In this section, we first experimentally validate the effectiveness of our proposed data augmentation method and periodic update strategy, as shown in Table 4. For simplicity, we denote the Batch low-rank Singular Value Decomposition as B and the periodic update as P. Note that in order to replace the B operation, we use a mask to generate different views of the same node, with a mask rate of 0.5. “(w/o)B & P” represents not using the batch low-rank Singular Value Decomposition operation and periodic update, while B + P indicates the usage of both. Table 4 displays the convergence results after running 1000 epochs. Based on the observed results, we conclude that the performance would degrade without B and P, indicating that these two strategies contribute significantly to the performance improvement.

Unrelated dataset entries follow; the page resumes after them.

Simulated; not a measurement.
{"formula": "MgV2I6", "space_group": "C2/m", "property": "orbital make-up of the electronic states", "method": {"name": "r²SCAN+U+rVV10 (U = 1 eV on V), with Löwdin's projections of the states", "program": "our DFT code", "known_error": "In our tests on eleven compounds of Cr to Ni, VASP's U, which acts on other orbitals than our DFT code's, gave the d states 1 to 9 points more of the valence edge, in one made the lowest empty state another band's, and moved the d states' centre up by up to 0.4 eV and the anion's p down by up to 0.6 in the five where those were compared, while another choice of orbitals often changes a share by 10 to 60% of itself."}, "notes": ["Our DFT code projects the states on free atoms' orbitals, made orthogonal by Löwdin's method, and our own script averages over energy, so counts and shares are approximate.", "A shell's centre is the mean energy of the middle 80% of its filled states, over all its element's atoms, and its marks are the means around their 10% and 90% points. Its count includes its share of the bonds, so a formally empty shell has one too.", "Energies are from the valence-band top, and states are counted down to −17 eV. A shell may have gaps between its marks, so its centre is a mean and needn't be a level. Weight in a distant band can pull a mark far out, and the centre too.", "The U lowers the filled states of the shell that it acts on and raises the empty ones, so these figures depend on its size.", "The shares of the highest filled and the lowest empty state are means over any states that are degenerate with them. Those within 0.3 eV can differ, since a flatter band nearby can outweigh that state.", "The rest of the states lies in shells that aren't named, such as most elements' outer s, or in no orbital, as between the atoms. Most metals' empty p shells aren't projected on, so their neighbours' counts and shares take in part of that weight.", "These states are calculated without spin–orbit coupling, which would split I 5p.", "The remaining notes are on the crystal's structure and ground state.", "In our tests on five chlorides and bromides, the gap in r²SCAN with a U was up to 1.5 eV too narrow.", "r²SCAN+U+rVV10 can choose the wrong magnetic order, or give one to a crystal that really has none."], "structure": {"cell": {"a": 18.047, "b": 4.116, "c": 8.313, "beta": 104.12}, "sites": [["Mg", "2a", 0, 0, 0], ["V", "4i", 0.3335, 0, 0.6668], ["I", "4i", 0.1662, 0, 0.0925], ["I", "4i", 0.1699, 0, 0.5748], ["I", "4i", 0.4974, 0, 0.7512]], "relaxed_in": "r²SCAN+U+rVV10 (U = 1 eV on V)", "starting_structure": "a calculated one from the Alexandria database"}, "values": {"filled_shells": {"V 3d": {"electrons_per_atom": 3.7, "centre_eV": -0.76, "lower_mark_eV": -2.9, "upper_mark_eV": -0.1}, "I 5p": {"electrons_per_atom": 5.5, "centre_eV": -2.4, "lower_mark_eV": -3.9, "upper_mark_eV": -1.2}}, "shares_within_0.3_eV_of_the_valence_band_top_percent": {"V 3d": 82, "I 5p": 16, "the rest": 2}, "shares_within_0.3_eV_of_the_conduction_band_bottom_percent": {"V 3d": 76, "I 5p": 18, "the rest": 6}, "shares_of_the_highest_filled_state_percent": {"V 3d": 76, "I 5p": 23, "the rest": 1}, "shares_of_the_lowest_empty_state_percent": {"V 3d": 77, "I 5p": 15, "the rest": 8}}, "ground_state": {"method": "r²SCAN+U+rVV10", "program": "our DFT code", "energy_above_hull_meV_per_atom": 0, "magnetic_order": "antiferromagnetic"}, "run_times": {"this_property": ["Our DFT code, r²SCAN+U+rVV10 single point with density of states (18 atoms, 54 k-points, 392-point k-mesh for the density of states, spin-polarised): 2.6 min on 16 vCPUs (Intel Xeon)."]}}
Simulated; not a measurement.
{"formula": "K4Si23", "space_group": "Pm-3n", "property": "sound speeds, the Debye temperature, and rough estimates of the thermal conductivity", "method": {"name": "Christoffel's equation for sound, starting from the crystal as relaxed in revPBE+D3", "program": "dft", "run_in": "revPBE+D3", "by_quantity": ["Debye temperature, longitudinal speed of sound, transverse speed of sound: revPBE+D3, from the elastic constants"], "in_general": "The elastic constants, from strained cells in the ground state's own method, give the speeds and the Debye temperature. Cahill's model gives the conductivity of a glass, and Slack's formula a rough one for the crystal, with no scattering calculated and the anharmonicity guessed from Poisson's ratio. In our test on 51 measured crystals, with r²SCAN's elastic constants, Slack's was typically off by a factor of 2.6, either way. The ground state's own program gives the stresses. Our own scripts fit the elastic constants to them, and apply the published formulas."}, "structure": {"cell": {"a": 10.185}, "sites": [["K", "2a", 0, 0, 0], ["K", "6c", 0.25, 0, 0.5], ["Si", "6d", 0.25, 0.5, 0], ["Si", "16i", 0.1847, 0.1847, 0.1847], ["Si", "24k", 0, 0.118, 0.3074]], "relaxed_in": "revPBE+D3", "starting_structure": "a calculated one from the Materials Project"}, "values": {"longitudinal_sound_speed_of_a_polycrystal_in_km/s": 7.94, "shear_sound_speed_of_a_polycrystal_in_km/s": 4.77, "Debye_mean_of_the_sound_speeds_in_km/s": 5.27, "highest_sound_speed_in_any_direction_in_km/s": 8.12, "lowest_sound_speed_in_any_direction_in_km/s": 4.46, "acoustic_impedance_of_a_polycrystal_in_MRayl": 20.0, "Debye_temperature_from_the_elastic_constants_in_K": 582, "least_lattice_thermal_conductivity_at_300_K_by_Cahill's_model_in_W/(m_K)": 1.09, "lattice_thermal_conductivity_at_300_K_by_Slack's_formula_in_W/(m_K)": null}, "notes_on_the_results": {"notes": ["Sound, from the elastic constants by the DFT code's revPBE+D3: in a polycrystal 7.94 km/s lengthwise and 4.77 in shear, from a bulk modulus of 82.4 GPa, a shear modulus of 57.4 GPa and a density of 2.52 g/cm³. Its acoustic impedance is 20.0 MRayl.", "The three waves' speeds in km/s are 7.69, 4.99 and 4.99 along a. Over all directions they range from 4.46 to 8.12.", "Debye temperature: 582 K, from a mean speed of 5.27 km/s, which is over the single crystal's directions and weights the slowest waves most.", "Cahill's model gives 1.09 W/(m K) at 300 K for the conductivity that its lattice would have as a glass, which is roughly the least that it could have.", "In revPBE+D3 it is a metal, whose electrons carry and scatter heat, so Slack's estimate is left out."]}, "run_times": {"this_calculation": ["revPBE+D3 relaxation in a fixed cell for the elastic constants, 2 runs (54 atoms, 7×7×7 k-mesh, 5 steps): 4.5 to 4.6 min each on 16 vCPUs (Intel Xeon)."]}}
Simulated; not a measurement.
{"formula": "Nb2VIn", "space_group": "P4/mmm", "property": "Bader charges", "method": {"name": "r²SCAN, with Bader's analysis of the density", "program": "our DFT code", "known_error": "In our tests on over 100 crystals, our DFT code's and VASP's mean charges of an element differed by 0.01 e in the median, and by about 0.3 e at most, in perchlorates, where our DFT code's match a calculation with all the electrons."}, "notes": ["A Bader charge is not an oxidation state: in a salt it's usually smaller, and in an alloy it also counts how the atoms share the space.", "Our own script averages the atoms' charges, and gives any maximum of the density on a bond between two like atoms of a non-metal or metalloid to those atoms.", "Electrons between the atoms, as in an electride, count as an atom's unless the density has a maximum there."], "structure": {"cell": {"a": 3.286, "c": 6.565}, "sites": [["Nb", "2g", 0, 0, 0.215], ["V", "1c", 0.5, 0.5, 0], ["In", "1d", 0.5, 0.5, 0.5]], "relaxed_in": "r²SCAN", "starting_structure": "a calculated one from the Alexandria database"}, "values": {"mean_charges_e": {"Nb": 0.16, "V": 0.29, "In": -0.61}, "mean_basin_volumes_Å3": {"Nb": 18.1, "V": 12.8, "In": 21.8}}, "ground_state": {"method": "r²SCAN", "program": "our DFT code", "energy_above_hull_meV_per_atom": 88, "magnetic_order": "none"}, "run_times": {"this_property": ["Our DFT code, r²SCAN single point with Bader charges (4 atoms, 2,744 k-points): 16 s on 4 vCPUs (AMD EPYC)."]}}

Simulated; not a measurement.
{"formula": "HfTi2Se", "space_group": "Cmcm", "property": "plasma frequency and Fermi velocity", "method": {"name": "r²SCAN", "program": "The DFT code and BoltzTraP2 26.3.1", "known_error": "In our tests on 28 metals, its plasma frequencies missed the measured ones by 13% in the median and were mostly too high, most of all in the magnets Fe and FeSn, at 1.7 and 2.6 times the measured."}, "notes": ["BoltzTraP2 interpolated the bands from 684 irreducible k-points. The sums over the Fermi surface are at 300 K, without spin–orbit coupling. The plasma frequency is Drude's, unscreened. All electrons are taken to have one mean free path λ, which isn't calculated. Correlations that make electrons heavier are left out."], "structure": {"cell": {"a": 3.528, "b": 9.822, "c": 8.025}, "sites": [["Hf", "4c", 0, 0.051, 0.25], ["Ti", "8f", 0, 0.3607, 0.0423], ["Se", "4c", 0, 0.7677, 0.25]], "relaxed_in": "r²SCAN", "starting_structure": "a guess, made by putting other elements into another crystal's structure, and relaxing or resizing it with learned potentials"}, "values": {"plasma_frequency_eV": 2.41, "rms_fermi_velocity_1e5_m_per_s": 2.6, "resistivity_times_mean_free_path_1e-16_ohm_m2": 24.1, "lowest_plasma_frequency_eV": 2.27, "highest_plasma_frequency_eV": 2.57, "resistivity_times_mean_free_path_along_best_axis_1e-16_ohm_m2": 23.4, "resistivity_times_mean_free_path_along_worst_axis_1e-16_ohm_m2": 25.4}, "ground_state": {"method": "r²SCAN", "program": "dft", "energy_above_hull_meV_per_atom": 0, "magnetic_order": "none"}, "notes_on_the_results": {"notes": ["The plasma frequency is 2.57 eV along c, 2.37 along a and 2.27 along b, with a root mean square of 2.41. On their own k-mesh, these sums have 0.57 states per eV and atom at the Fermi level.", "The resistivity times λ is 23.4 × 10⁻¹⁶ Ω m² along c, 23.5 along a and 25.4 along b, with a harmonic mean of 24.1."]}, "run_times": {"this_property": ["r²SCAN single point with band energies (8 atoms, 324 k-points, bands at 120 k-points): 25 s on 4 vCPUs (AMD EPYC).", "r²SCAN single point with band energies, 4 runs (8 atoms, 324 k-points): from 11 s (bands at 264 k-points) to 17 s (bands at 684 k-points) on 16 vCPUs (AMD EPYC), summing to 54 s.", "BoltzTraP2, band interpolation and Boltzmann transport, 3 runs (8 atoms, 6 bands): from 3 s (120 irreducible k-points) to 5 s (684 irreducible k-points) on 4 vCPUs (AMD EPYC), summing to 12 s.", "Together these used 17 vCPU-minutes."]}}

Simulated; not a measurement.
{"formula": "Zr3NiGe2", "space_group": "Pnma", "property": "Bader charges", "method": {"name": "r²SCAN, with Bader's analysis of the density", "program": "our DFT code", "known_error": "In our tests on over 100 crystals, our DFT code's and VASP's mean charges of an element differed by 0.01 e in the median, and by about 0.3 e at most, in perchlorates, where our DFT code's match a calculation with all the electrons."}, "notes": ["Sites are numbered by element in the order of the structure's list, and are given only where an element's atoms differ by 0.05 e or more.", "A Bader charge is not an oxidation state: in a salt it's usually smaller, and in an alloy it also counts how the atoms share the space.", "Our own script averages the atoms' charges, and gives any maximum of the density on a bond between two like atoms of a non-metal or metalloid to those atoms.", "Electrons between the atoms, as in an electride, count as an atom's unless the density has a maximum there."], "structure": {"cell": {"a": 10.764, "b": 3.896, "c": 10.48}, "sites": [["Zr", "4c", 0.0464, 0.25, 0.1222], ["Zr", "4c", 0.2087, 0.25, 0.8088], ["Zr", "4c", 0.3788, 0.25, 0.0653], ["Ni", "4c", 0.1388, 0.25, 0.3596], ["Ge", "4c", 0.308, 0.25, 0.509], ["Ge", "4c", 0.4794, 0.25, 0.8144]], "relaxed_in": "r²SCAN", "starting_structure": "a calculated one from the Alexandria database"}, "values": {"mean_charges_e": {"Zr": 1.39, "Ni": -1.05, "Ge": -1.56}, "charges_of_unlike_sites_e": {"Zr1": 1.37, "Zr2": 1.35, "Zr3": 1.44, "Ge1": -1.68, "Ge2": -1.44}, "mean_basin_volumes_Å3": {"Zr": 15.9, "Ni": 16.1, "Ge": 23.1}}, "ground_state": {"method": "r²SCAN", "program": "our DFT code", "energy_above_hull_meV_per_atom": 31, "magnetic_order": "none"}, "run_times": {"this_property": ["Our DFT code, r²SCAN single point with Bader charges (24 atoms, 224 k-points): 34 s on 16 vCPUs (AMD EPYC)."]}}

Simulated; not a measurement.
{"formula": "Cs2La2Te3S", "space_group": "P3m1", "property": "spin–orbit splittings at the band edges", "method": {"name": "r²SCAN with spin–orbit coupling", "program": "dft", "known_error": "In our tests on 11 semiconductors with no atom heavier than tellurium, r²SCAN's split-off energies were typically 5% under the measured ones (in Carrier and Wei, arXiv:cond-mat/0403409), while its gaps are usually too narrow, and its spin splittings have had only one test against measurement (Sakano et al., arXiv:1205.3005)."}, "notes": ["The bands, and so the gap, were made self-consistent with spin–orbit coupling, with no atom moved.", "The remaining notes are on the crystal's structure and ground state.", "The gap in r²SCAN+rVV10 is typically 20 to 30% too narrow, by our tests.", "With spin–orbit coupling a gap in r²SCAN+rVV10 is usually too narrow, so it needn't be nearer the real one than the gap without."], "values": {"r²SCAN_gap_without_the_coupling_eV": 1.87, "r²SCAN_gap_with_the_coupling_eV": 1.62, "valence_top_at": "Γ", "conduction_bottom_at": "M", "valence_spin_splitting_meV": 0, "valence_spin_splitting_coefficient_α_eV_Å": "under 0.05", "conduction_spin_splitting_meV": 0, "conduction_spin_splitting_coefficient_α_eV_Å": "under 0.05"}, "structure": {"cell": {"a": 4.597, "c": 17.371}, "sites": [["Cs", "1a", 0, 0, 0], ["Cs", "1b", "1/3", "2/3", 0.4794], ["La", "1c", "2/3", "1/3", 0.219], ["La", "1c", "2/3", "1/3", 0.7403], ["Te", "1a", 0, 0, 0.3255], ["Te", "1a", 0, 0, 0.6357], ["Te", "1b", "1/3", "2/3", 0.8459], ["S", "1b", "1/3", "2/3", 0.1413]], "relaxed_in": "r²SCAN+rVV10", "starting_structure": "a calculated one from the Open Quantum Materials Database"}, "ground_state": {"method": "r²SCAN+rVV10", "program": "dft", "energy_above_hull_meV_per_atom": 21, "magnetic_order": "none"}, "notes_on_the_results": {"notes": ["Without the coupling, neither edge is a threefold level that lies clear of the other bands, so no split-off energy is given.", "Spins at the valence edge: the band's two branches lie within 1 meV of each other. Near Γ they have no splitting that is linear in k, or one with a coefficient under 0.05 eV Å.", "Spins at the conduction edge: the band's two branches lie within 1 meV of each other. Near M they have no splitting that is linear in k, or one with a coefficient under 0.05 eV Å. The fit gives about 0.009, which is too small to be resolved here."]}, "run_times": {"this_property": ["r²SCAN single point, 2 runs (8 atoms): 7 s (36 k-points) and 24 s (144 k-points) on 4 vCPUs (Intel Xeon).", "r²SCAN single point with band energies, 3 runs (8 atoms, 36 k-points): from 8 s (bands at 12 k-points) to 37 s (bands at 50 k-points) on 4 vCPUs (Intel Xeon), summing to 76 s.", "r²SCAN+SOC single point with band energies (8 atoms, 36 k-points, with a search for the band edges over many further k-points): 29 s on 16 vCPUs (Intel Xeon).", "Together these used 15 vCPU-minutes."]}}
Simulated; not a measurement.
{"formula": "Rb2GdYTe4", "space_group": "P-3m1", "property": "magnetic ground state among collinear orders", "method": {"name": "r²SCAN+rVV10", "program": "dft", "known_error": "On compounds whose moments are Gd's in our tests, it told rightly whether a magnet has a net moment or is an antiferromagnet in 74 of 88, and gave a net moment to 14 of the 68 antiferromagnets. Its competing phases and elements may have used any of our builds. Put on one zero, their energies agreed within 0.13 meV per atom in nine of ten, but about one magnetic run in fifty ended in another state."}, "notes": ["The moments are spins alone, and a site's is that within a sphere whose radius is about 0.4 of its atom's shortest bond.", "The values with spin–orbit coupling rest on a further run, with no atom moved and the spins started along c. All the others leave it out.", "The gap in r²SCAN+rVV10 is typically 20 to 30% too narrow, by our tests.", "With spin–orbit coupling a gap in r²SCAN+rVV10 is usually too narrow, so it needn't be nearer the real one than the gap without.", "The nearest spins form triangles, whose three spins can't all be opposed. So a non-collinear order, which this search leaves out, may be lower."], "caution": "Some of these results are doubtful; see the notes after them.", "structure": {"cell": {"a": 4.499, "c": 16.927}, "sites": [["Rb", "2d", "1/3", "2/3", 0.2508], ["Gd", "1a", 0, 0, 0], ["Y", "1b", 0, 0, 0.5], ["Te", "2d", "1/3", "2/3", 0.6005], ["Te", "2d", "1/3", "2/3", 0.8979]], "relaxed_in": "r²SCAN+rVV10", "starting_structure": "a calculated one from the Open Quantum Materials Database"}, "values": {"magnetic_order": "antiferromagnetic", "kind_of_order_is_decided_in_this_method": true, "net_moment_μB_per_formula_unit": 0.0, "site_moments_μB": {"Gd": [7.03, -7.03]}, "with_spin_orbit": {"sizes_of_spin_moments_μB": {"Gd": 7.0}}, "without_it_on_the_same_k_points": {"sizes_of_spin_moments_μB": {"Gd": 7.03}}, "list_of_orders": [{"order": "the ground state's order (spins opposed in 2/3 of the Gd–Gd pairs at 4.50 Å and none at 16.93 Å)", "energy_meV_per_magnetic_atom": -1.3}, {"order": "spins opposed in 2/3 of the Gd–Gd pairs at 4.50 Å and all at 16.93 Å", "energy_meV_per_magnetic_atom": -1.3}, {"order": "spins opposed in none of the Gd–Gd pairs at 4.50 Å and all at 16.93 Å", "energy_meV_per_magnetic_atom": 0.0}, {"order": "parallel spins", "energy_meV_per_magnetic_atom": 0}]}, "ground_state": {"method": "r²SCAN+rVV10", "program": "dft", "energy_above_hull_meV_per_atom": 3}, "notes_on_the_results": {"notes": ["By their coarse meshes of k-points, the list's energies can be several meV off.", "Spins are opposed in 2/3 of the Gd–Gd pairs at 4.50 Å. The spins form alternating (100) layers, 3.9 Å apart.", "This is the lowest state found from four collinear starts. The list's distances and energies, per Gd, are from rougher runs with fewer k-points, on the structure relaxed from parallel spins. With the full k-points, and relaxed only where that promised a gain, this state lies 1.0 meV per Gd below parallel spins. Relaxing this order promised next to no gain, so its structure is the one to which the parallel start relaxed."]}}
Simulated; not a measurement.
{"formula": "Ti3TaC4", "space_group": "Pm-3m", "property": "shifts of the vibrations at Γ with pressure", "method": {"name": "harmonic modes at Γ, from force constants by perturbation theory in r²SCAN, in cells with 2% less and more volume, with the shape and atoms relaxed", "program": "The DFT code, with our own scripts for the modes and their slopes", "known_error": "In our only test on a metal, Sb, the slope was nearly twice the measured one, while in 14 insulators without moments, half of 62 measured slopes, all under 10 cm⁻¹ per GPa, were met within 0.4."}, "notes": ["A Grüneisen parameter is −d ln ν/d ln V, and a slope is that times the frequency over the bulk modulus, both at zero pressure and 0 K.", "In our tests on 20 non-magnetic metals in r²SCAN, 1.5 times the k-points along each axis changed the highest line's Grüneisen parameter by 3% or less in 18, and by 10 and 14% in the other two.", "In our tests, two codes' Grüneisen parameters differed by up to 0.15 for lines above 170 cm⁻¹, and mostly by up to 0.4 for those from 90 to 150, and none under 90 was compared.", "The k-points can move a metal's low modes far: in our tests a denser mesh raised one by half in one metal, and made a large imaginary one real in another.", "The values leave out spin–orbit coupling."], "caution": "Some of these results are doubtful; see the notes after them.", "structure": {"cell": {"a": 4.366}, "sites": [["Ti", "3c", 0, 0.5, 0.5], ["Ta", "1a", 0, 0, 0], ["C", "1b", 0.5, 0.5, 0.5], ["C", "3d", 0.5, 0, 0]], "relaxed_in": "r²SCAN", "starting_structure": "a calculated one, made by putting other elements into a structure from the Materials Project or the Crystallography Open Database and relaxing it with the learned potential PET-OMat"}, "values": {"highest_mode_slope_cm-1_per_GPa": 3.6, "highest_mode_gruneisen_parameter": 1.6, "least_gruneisen_parameter_of_modes_from_50_cm-1": 1.36, "modes": [{"frequency_cm-1": 214, "symmetry": "T1u", "allowed_in": "infrared", "gruneisen_parameter": 1.58, "slope_cm-1_per_GPa": 1.2, "kinetic_energy_and_motion": "Ti 51%, Ta 46%"}, {"frequency_cm-1": 300, "symmetry": "T2u", "allowed_in": "neither Raman nor infrared", "gruneisen_parameter": 1.53, "slope_cm-1_per_GPa": 1.6, "kinetic_energy_and_motion": "Ti 99%"}, {"frequency_cm-1": 321, "symmetry": "T1u", "allowed_in": "infrared", "gruneisen_parameter": 2.2, "slope_cm-1_per_GPa": 2.5, "kinetic_energy_and_motion": "Ti 94%"}, {"frequency_cm-1": 517, "symmetry": "T1u", "allowed_in": "infrared", "gruneisen_parameter": 1.74, "slope_cm-1_per_GPa": 3.2, "kinetic_energy_and_motion": "C 88%; stretches Ti–C"}, {"frequency_cm-1": 531, "symmetry": "T2u", "allowed_in": "neither Raman nor infrared", "gruneisen_parameter": 1.36, "slope_cm-1_per_GPa": 2.5, "kinetic_energy_and_motion": "C 99%; stretches Ti–C"}, {"frequency_cm-1": 557, "symmetry": "T1u", "allowed_in": "infrared", "gruneisen_parameter": 1.45, "slope_cm-1_per_GPa": 2.8, "kinetic_energy_and_motion": "C 96%; stretches Ti–C"}, {"frequency_cm-1": 642, "symmetry": "T1u", "allowed_in": "infrared", "gruneisen_parameter": 1.6, "slope_cm-1_per_GPa": 3.6, "kinetic_energy_and_motion": "C 98%; stretches Ta–C"}], "bulk_modulus_GPa": 284}, "ground_state": {"method": "r²SCAN", "program": "dft", "energy_above_hull_meV_per_atom": 0, "magnetic_order": "none"}, "notes_on_the_results": {"notes": ["If it's really a metal, free electrons largely hide the infrared lines.", "A separate calculation of its harmonic spectrum, by frozen waves, found no imaginary mode at its own wavevectors."]}, "run_times": {"this_property": ["r²SCAN relaxation in a fixed cell, 3 runs (8 atoms, 11×11×11 k-mesh, 1 step): 7 to 8 s each on 4 vCPUs (AMD EPYC), summing to 23 s.", "r²SCAN DFPT Γ-point phonons with their ground state, 3 runs (8 atoms, 11×11×11 k-mesh): 2.1 to 2.9 min each on 16 vCPUs (AMD EPYC), summing to 7.0 min.", "Together these used 1.9 vCPU-hours."]}}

In Fig. 3, we visualize the accuracy throughout the entire training process until convergence using a line chart. The graph demonstrates that our model exhibits robust performance. Overall, the experimental results validate the effectiveness of B and P.

In this section, we will analyze the hyperparameters r, α, and β to demonstrate their impact on the dataset. For the rank r, we set the range of values from 10 to 100, and for α and β, we set the range of values from 0.1 to 1.

To visually showcase the superiority of ECN-MF, we employ the t-SNE algorithm (Maaten and Hinton 2008) to visualize the distribution of the learned clustering embeddings Z in a two-dimensional space. As shown in Fig. 6, ECN-MF can better reveal the intrinsic clustering structure among the data.